HC Deb 08 June 1863 vol 171 cc516-7
MR. WHITE

said, he would, in the absence of the Secretary of State for India, ask the Under Secretary for that Department, If the re-organization of the Indian Telegraph Department, mentioned by him on the 13th March 1862, has been carried out; and, if so, why Mr. Galbraith, formerly the tutor of Sir William O'Shaughnessy's sons, has been promoted over the heads of officers of long standing in that Department; and if he is aware that the present system of Telegraphic communication in India is much complained of by the mercantile community and others, and if it would not be desirable to decentralize this Department by placing the Telegraph lines under the control of the chief authorities of the respective Presi- dencies, as has been locally recommended?

MR. T. G. BARING

was understood to say that the re-organization of the Telegraph Department had been completed in consequence of the representations made by the mercantile community. With regard to the suggestion of the hon. Gentle man that the Telegraph Department in India should be decentralized, and placed under the local authorities, he had received no such suggestion from India, and he should say, that if there was one thing which required uniform management more than another, it was the Telegraphic Department. With respect to Mr.
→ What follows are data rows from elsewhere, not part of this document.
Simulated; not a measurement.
{"formula": "C14H12BrNO4", "space_group": "C2", "property": "Bader charges", "method": {"name": "r²SCAN+rVV10, with Bader's analysis of the density", "program": "our DFT code", "known_error": "In our tests on over 100 crystals, our DFT code's and VASP's mean charges of an element differed by 0.01 e in the median, and by about 0.3 e at most, in perchlorates, where our DFT code's match a calculation with all the electrons."}, "notes": ["Sites are numbered by element in the order of the structure's list, and are given only where an element's atoms differ by 0.05 e or more.", "A Bader charge is not an oxidation state: in a salt it's usually smaller, and in an alloy it also counts how the atoms share the space.", "Our own script averages the atoms' charges, and gives any maximum of the density on a bond between two like atoms of a non-metal or metalloid to those atoms.", "The remaining notes are on the crystal's structure and ground state.", "In a crystal of molecules, the gap in r²SCAN+rVV10 was typically 35 to 45% narrower than by G₀W₀ in our tests."], "values": {"mean_charges_e": {"C": 0.25, "H": 0.24, "O": -1.26, "N": -1.21, "Br": -0.12}, "charges_of_unlike_sites_e": {"C1": -0.03, "C2": -0.04, "C3": -0.02, "C4": -0.02, "C5": -0.01, "C6": -0.03, "C7": 1.68, "C8": 1.78, "C9": 0.29, "C10": 0.01, "C11": -0.01, "C12": -0.12, "C13": 0.03, "C14": 0.03, "H1": 0.06, "H2": 0.05, "H3": 0.04, "H4": 0.52, "H5": 0.06, "H6": 0.54, "H7": 0.12, "H8": 0.52, "H9": 0.66, "H10": 0.07, "H11": 0.07, "H12": 0.11}, "mean_basin_volumes_Å3": {"C": 9.8, "H": 5.4, "O": 16.3, "N": 12.1, "Br": 38.9}}, "structure": {"cell": {"a": 12.641, "b": 7.541, "c": 14.251, "beta": 105.61}, "sites": [["C", "4c", 0.002, 0.0102, 0.227], ["C", "4c", 0.0253, 0.7519, 0.8749], ["C", "4c", 0.0303, 0.6496, 0.204], ["C", "4c", 0.0388, 0.9331, 0.8638], ["C", "4c", 0.0572, 0.9086, 0.307], ["C", "4c", 0.0724, 0.7265, 0.2953], ["C", "4c", 0.1026, 1, 0.4017], ["C", "4c", 0.1298, 0.6071, 0.3783], ["C", "4c", 0.17, 0.4601, 0.6831], ["C", "4c", 0.1795, 0.6405, 0.6688], ["C", "4c", 0.2104, 0.3837, 0.7744], ["C", "4c", 0.2295, 0.1702, 0.162], ["C", "4c", 0.2306, 0.7476, 0.7472], ["C", "4c", 0.2386, 0.9899, 0.1468], ["H", "4c", 0.0059, 0.1517, 0.7629], ["H", "4c", 0.041, 0.5084, 0.1949], ["H", "4c", 0.0586, 0.6897, 0.9454], ["H", "4c", 0.048, 0.2913, 0.6032], ["H", "4c", 0.0801, 1.0143, 0.9255], ["H", "4c", 0.1088, 0.4174, 0.5349], ["H", "4c", 0.1476, 0.6968, 0.5967], ["H", "4c", 0.1758, 0.2432, 0.5987], ["H", "4c", 0.2154, 0.979, 0.5278], ["H", "4c", 0.2047, 0.2416, 0.7839], ["H", "4c", 0.206, 0.932, 0.0754], ["H", "4c", 0.2394, 0.8882, 0.7363], ["O", "4c", 0.0732, 0.1488, 0.4192], ["O", "4c", 0.0756, 0.5476, 0.4318], ["O", "4c", 0.1786, 0.9086, 0.4636], ["O", "4c", 0.2301, 0.5703, 0.3837], ["N", "4c", 0.1219, 0.3469, 0.6003], ["Br", "4c", 0.1588, 0.3169, 0.0545]], "relaxed_in": "r²SCAN+rVV10", "starting_structure": "a measured one from the Crystallography Open Database"}, "ground_state": {"method": "r²SCAN+rVV10", "program": "our DFT code", "energy_above_hull_meV_per_atom": 221, "magnetic_order": "none"}, "notes_on_the_results": {"notes": ["The basins leave out 3% of the cell, where the density is under 0.001 electrons per bohr³.", "The remaining notes are on the crystal's structure and ground state.", "Its volume ends 7% smaller than in the measured structure from which it began. The calculation leaves out thermal and zero-point expansion."]}, "run_times": {"this_property": ["Our DFT code, r²SCAN+rVV10 single point with Bader charges (64 atoms, 64 k-points): 70 s on 16 vCPUs (Intel Xeon)."]}}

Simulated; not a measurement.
{"formula": "Ni24Pt5", "space_group": "I-43m", "property": "Bader charges", "method": {"name": "r²SCAN, with Bader's analysis of the density", "program": "our DFT code", "known_error": "In our tests on over 100 crystals, our DFT code's and VASP's mean charges of an element differed by 0.01 e in the median, and by about 0.3 e at most, in perchlorates, where our DFT code's match a calculation with all the electrons."}, "notes": ["Sites are numbered by element in the order of the structure's list, and are given only where an element's atoms differ by 0.05 e or more.", "A Bader charge is not an oxidation state: in a salt it's usually smaller, and in an alloy it also counts how the atoms share the space.", "Our own script averages the atoms' charges, and gives any maximum of the density on a bond between two like atoms of a non-metal or metalloid to those atoms.", "Electrons between the atoms, as in an electride, count as an atom's unless the density has a maximum there.", "The values leave out spin–orbit coupling.", "The remaining notes are on the crystal's structure and ground state.", "r²SCAN can give a metal moments that are too large, or that the real one lacks, and can choose the wrong order."], "structure": {"cell": {"a": 8.732}, "sites": [["Ni", "24g", 0.092, 0.092, 0.2842], ["Ni", "24g", 0.1368, 0.1368, 0.5393], ["Pt", "2a", 0, 0, 0], ["Pt", "8c", 0.3131, 0.3131, 0.3131]], "relaxed_in": "r²SCAN", "starting_structure": "a calculated one from the Alexandria database"}, "values": {"mean_charges_e": {"Ni": 0.11, "Pt": -0.54}, "charges_of_unlike_sites_e": {"Pt1": -0.44, "Pt2": -0.56}, "mean_basin_volumes_Å3": {"Ni": 10.4, "Pt": 16.7}}, "ground_state": {"method": "r²SCAN", "program": "our DFT code", "energy_above_hull_meV_per_atom": 73, "magnetic_order": "ferromagnetic"}, "run_times": {"this_property": ["Our DFT code, r²SCAN single point with Bader charges (29 atoms, 7×7×7 k-mesh, spin-polarised): 2.8 min on 16 vCPUs (Intel Xeon)."]}}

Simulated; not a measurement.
{"formula": "Ni2PdCu", "space_group": "P4/mmm", "property": "magnetocrystalline anisotropy and orbital moments", "method": {"name": "r²SCAN with spin–orbit coupling, by second variation with a local stand-in for r²SCAN's exchange–correlation kernel in the spins' response", "program": "dft", "known_error": "On 20 ferromagnetic metals in our tests, given their measured structures and orders, it had the measured easy direction for 15 and the anisotropy constant within a factor of two for 10, but another order can reverse its sign."}, "notes": ["Orbital moments are means over a site's atoms, within atomic spheres, in second variation, and positive where parallel to the atom's spin.", "The finest k-mesh has 6,912 points, with 40 empty bands and a smearing of 0.1 eV.", "The anisotropy is for 0 K, and includes the dipolar energy. We haven't tested the orbital moments against measurements.", "The remaining notes are on the crystal's structure and ground state.", "r²SCAN can give a metal moments that are too large, or that the real one lacks, and can choose the wrong order."], "values": {"anisotropy_constant_MJ_per_m3": -0.95, "anisotropy_energy_meV_per_magnetic_atom": -0.14, "easy_plane_at_right_angles_to": "c", "direction_is_clear_of_the_k_point_error": true, "field_that_turns_it_out_of_the_plane_T": 6.1, "spin_magnetisation_T": 0.4, "orbital_moments_μB": {"spins along c": {"Ni": 0.053, "Pd": 0.017, "Cu": 0.001}, "spins along a": {"Ni": 0.061, "Pd": 0.014, "Cu": 0.002}}}, "structure": {"cell": {"a": 3.608, "c": 3.668}, "sites": [["Ni", "2e", 0, 0.5, 0.5], ["Pd", "1a", 0, 0, 0], ["Cu", "1c", 0.5, 0.5, 0]], "relaxed_in": "r²SCAN", "starting_structure": "a calculated one from the Alexandria database"}, "ground_state": {"method": "r²SCAN", "program": "dft", "energy_above_hull_meV_per_atom": 96, "magnetic_order": "ferromagnetic"}, "notes_on_the_results": {"notes": ["Spin–orbit coupling is added to the collinear state by second variation. In r²SCAN the spin moments within atomic spheres are Ni 0.76, Pd 0.21 μB.", "The spins lie in the plane at right angles to c. Along c they cost 0.142 meV per magnetic atom more, so K = −0.95 MJ/m³, to within about 0.04 from the k-points and their smearing.", "In meV per magnetic atom, the energy along a less that along c is made of −0.138 from spin–orbit coupling in second variation and −0.004 from the dipolar fields of every atom's moment (without a sample's shape). Half the change in each element's spin–orbit energy is Ni −0.136, Pd +0.007, Cu −0.003. That splits what two elements cause together equally between them, and would add up to the first part if second order were exact.", "As a magnet it has no easy axis, and so no magnetic hardness."]}, "run_times": {"this_property": ["r²SCAN single point with force-theorem magnetic anisotropy, 2 runs (4 atoms, 864 k-points, spin-polarised): 54 s and 2.2 min (6,912-point k-mesh for the non-self-consistent bands) on 4 vCPUs (Intel Xeon).", "pymatgen, Ewald sums of magnetic dipoles: 1 s on 4 vCPUs (AMD EPYC).", "Together these used 13 vCPU-minutes."]}}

Galbraith, he might observe that he obtained his appointment in India in 1857; that he at first received, he believed, £300 a year, which had gradually been increased to £600, and that the last two appointments in his case had been made since Sir William O'Shaughnessy had left India. It was impossible, therefore, that they could be the result of his connection with that gentleman, nor was there any ground for the assumption conveyed in the hon. Gentleman's question with respect to Mr. Galbraith.